Task prompt -
Restate each entry word for word. Keep every detail intact.

Exercise data -
{"formula": "SrCuInSe₃", "sg": "P2₁/m", "xc": "HISS+SOC", "computed minimum vertical band gap [eV]": 1.496}
{"formula": "Ca2AsH", "sg": "P4/nmm", "case": "(100) surface, 8.7 Å film", "xc": "N12", "computed minimum vertical band gap [eV]": 1.445}
{"formula": "SrPtO₃", "sg": "Cmcm", "case": "(110) surface plane, t_film = 12.2 Å", "xc": "HSE06", "computed minimum vertical band gap [eV]": 1.838}
{"formula": "In₂SbBi", "sg": "I4̄2d", "case": "(110) surface plane, t_film = 4.7 Å", "xc": "HSE06", "computed minimum vertical band gap [eV]": 1.750}
{"formula": "Cd₃Zn₂Se₂Te₃", "sg": "R3m", "case": "(112̄0) surface plane, t_film = 8.7 Å", "xc": "HISS", "computed minimum vertical band gap [eV]": 2.553}
{"formula": "BaAl₂Te₄", "sg": "P4/nbm", "xc": "r2SCAN+D3(BJ)", "computed minimum vertical band gap [eV]": 2.039}
{"formula": "HgZn₄S₄Se", "sg": "Imm2", "case": "(100) surface plane, t_film = 7.8 Å", "xc": "HSEsol", "computed minimum vertical band gap [eV]": 2.409}
{"formula": "SnS₂", "sg": "I4̄2d", "xc": "GW (G₀W₀@PBEsol)", "computed minimum vertical band gap [eV]": 3.172, "lab value": "SnS2 (P-3m1): smallest direct gap 2.88 eV (optical measurement)"}
{"formula": "Hf₃Pt₂Se₁₀", "sg": "C2/m", "case": "2D form, 1 ML", "xc": "HSEsol", "computed minimum vertical band gap [eV]": 1.356}
{"formula": "Hf₂SnSe₆", "sg": "P3̄1m", "case": "2D form, 2 monolayers", "xc": "HSE06+D3", "computed minimum vertical band gap [eV]": 1.356}
{"formula": "SnGe₄Si", "sg": "I4̄m2", "case": "(100) surface plane, 6.1-Å-thick slab passivated with hydrogen", "xc": "WC", "computed minimum vertical band gap [eV]": 1.131}
{"formula": "MgHg₂Te₃", "sg": "Cc", "case": "(010) surface plane, t_film = 20.6 Å", "xc": "HSE06", "computed minimum vertical band gap [eV]": 1.344}
{"formula": "GaGeSe", "sg": "R3̄m", "case": "2D form, 1 ML", "xc": "HISS", "computed minimum vertical band gap [eV]": 1.694}
{"formula": "Mg₂Zn₃S₃Te₂", "sg": "R3m", "case": "(112̄0) surface plane, t_film = 8.2 Å", "xc": "HSEsol", "computed minimum vertical band gap [eV]": 2.959}
{"formula": "AcOBr", "sg": "P4/nmm", "xc": "HSE12s", "computed minimum vertical band gap [eV]": 5.618}
{"formula": "powellite (CaMoO₄)", "case": "(001) surface plane, t_film = 11.3 Å", "xc": "HSE06@PBE", "computed minimum vertical band gap [eV]": 5.193, "lab value": "bulk CaMoO4 (tetragonal scheelite, I41/a): band gap 4.5 eV (single crystal, optical absorption)"}
{"formula": "TlSe-type InGaTe2", "sg": "I4/mcm", "case": "(100) surface, 8.3 Å film", "xc": "HSE06", "computed minimum vertical band gap [eV]": 1.019}
{"formula": "Mg₂Ta₂O₇", "sg": "P1̄", "xc": "HSE06", "computed minimum vertical band gap [eV]": 5.630}
{"formula": "Ba5Bi2O2", "sg": "C2/m", "case": "(010) surface, 8.3 Å film", "xc": "HISS", "computed minimum vertical band gap [eV]": 0.219}
{"formula": "BaTiS₄", "sg": "C2/c", "case": "(001) surface plane, t_film = 8.3 Å", "xc": "r2SCAN+D3(BJ)", "computed minimum vertical band gap [eV]": 1.593}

Answer space -
{"formula": "SrCuInSe₃", "sg": "P2₁/m", "xc": "HISS+SOC", "computed minimum vertical band gap [eV]": 1.496}
{"formula": "Ca2AsH", "sg": "P4/nmm", "case": "(100) surface, 8.7 Å film", "xc": "N12", "computed minimum vertical band gap [eV]": 1.445}
{"formula": "SrPtO₃", "sg": "Cmcm", "case": "(110) surface plane, t_film = 12.2 Å", "xc": "HSE06", "computed minimum vertical band gap [eV]": 1.838}
{"formula": "In₂SbBi", "sg": "I4̄2d", "case": "(110) surface plane, t_film = 4.7 Å", "xc": "HSE06", "computed minimum vertical band gap [eV]": 1.750}
{"formula": "Cd₃Zn₂Se₂Te₃", "sg": "R3m", "case": "(112̄0) surface plane, t_film = 8.7 Å", "xc": "HISS", "computed minimum vertical band gap [eV]": 2.553}
{"formula": "BaAl₂Te₄", "sg": "P4/nbm", "xc": "r2SCAN+D3(BJ)", "computed minimum vertical band gap [eV]": 2.039}
{"formula": "HgZn₄S₄Se", "sg": "Imm2", "case": "(100) surface plane, t_film = 7.8 Å", "xc": "HSEsol", "computed minimum vertical band gap [eV]": 2.409}
{"formula": "SnS₂", "sg": "I4̄2d", "xc": "GW (G₀W₀@PBEsol)", "computed minimum vertical band gap [eV]": 3.172, "lab value": "SnS2 (P-3m1): smallest direct gap 2.88 eV (optical measurement)"}
{"formula": "Hf₃Pt₂Se₁₀", "sg": "C2/m", "case": "2D form, 1 ML", "xc": "HSEsol", "computed minimum vertical band gap [eV]": 1.356}
{"formula": "Hf₂SnSe₆", "sg": "P3̄1m", "case": "2D form, 2 monolayers", "xc": "HSE06+D3", "computed minimum vertical band gap [eV]": 1.356}
{"formula": "SnGe₄Si", "sg": "I4̄m2", "case": "(100) surface plane, 6.1-Å-thick slab passivated with hydrogen", "xc": "WC", "computed minimum vertical band gap [eV]": 1.131}
{"formula": "MgHg₂Te₃", "sg": "Cc", "case": "(010) surface plane, t_film = 20.6 Å", "xc": "HSE06", "computed minimum vertical band gap [eV]": 1.344}
{"formula": "GaGeSe", "sg": "R3̄m", "case": "2D form, 1 ML", "xc": "HISS", "computed minimum vertical band gap [eV]": 1.694}
{"formula": "Mg₂Zn₃S₃Te₂", "sg": "R3m", "case": "(112̄0) surface plane, t_film = 8.2 Å", "xc": "HSEsol", "computed minimum vertical band gap [eV]": 2.959}
{"formula": "AcOBr", "sg": "P4/nmm", "xc": "HSE12s", "computed minimum vertical band gap [eV]": 5.618}
{"formula": "powellite (CaMoO₄)", "case": "(001) surface plane, t_film = 11.3 Å", "xc": "HSE06@PBE", "computed minimum vertical band gap [eV]": 5.193, "lab value": "bulk CaMoO4 (tetragonal scheelite, I41/a): band gap 4.5 eV (single crystal, optical absorption)"}
{"formula": "TlSe-type InGaTe2", "sg": "I4/mcm", "case": "(100) surface, 8.3 Å film", "xc": "HSE06", "computed minimum vertical band gap [eV]": 1.019}
{"formula": "Mg₂Ta₂O₇", "sg": "P1̄", "xc": "HSE06", "computed minimum vertical band gap [eV]": 5.630}
{"formula": "Ba5Bi2O2", "sg": "C2/m", "case": "(010) surface, 8.3 Å film", "xc": "HISS", "computed minimum vertical band gap [eV]": 0.219}
{"formula": "BaTiS₄", "sg": "C2/c", "case": "(001) surface plane, t_film = 8.3 Å", "xc": "r2SCAN+D3(BJ)", "computed minimum vertical band gap [eV]": 1.593}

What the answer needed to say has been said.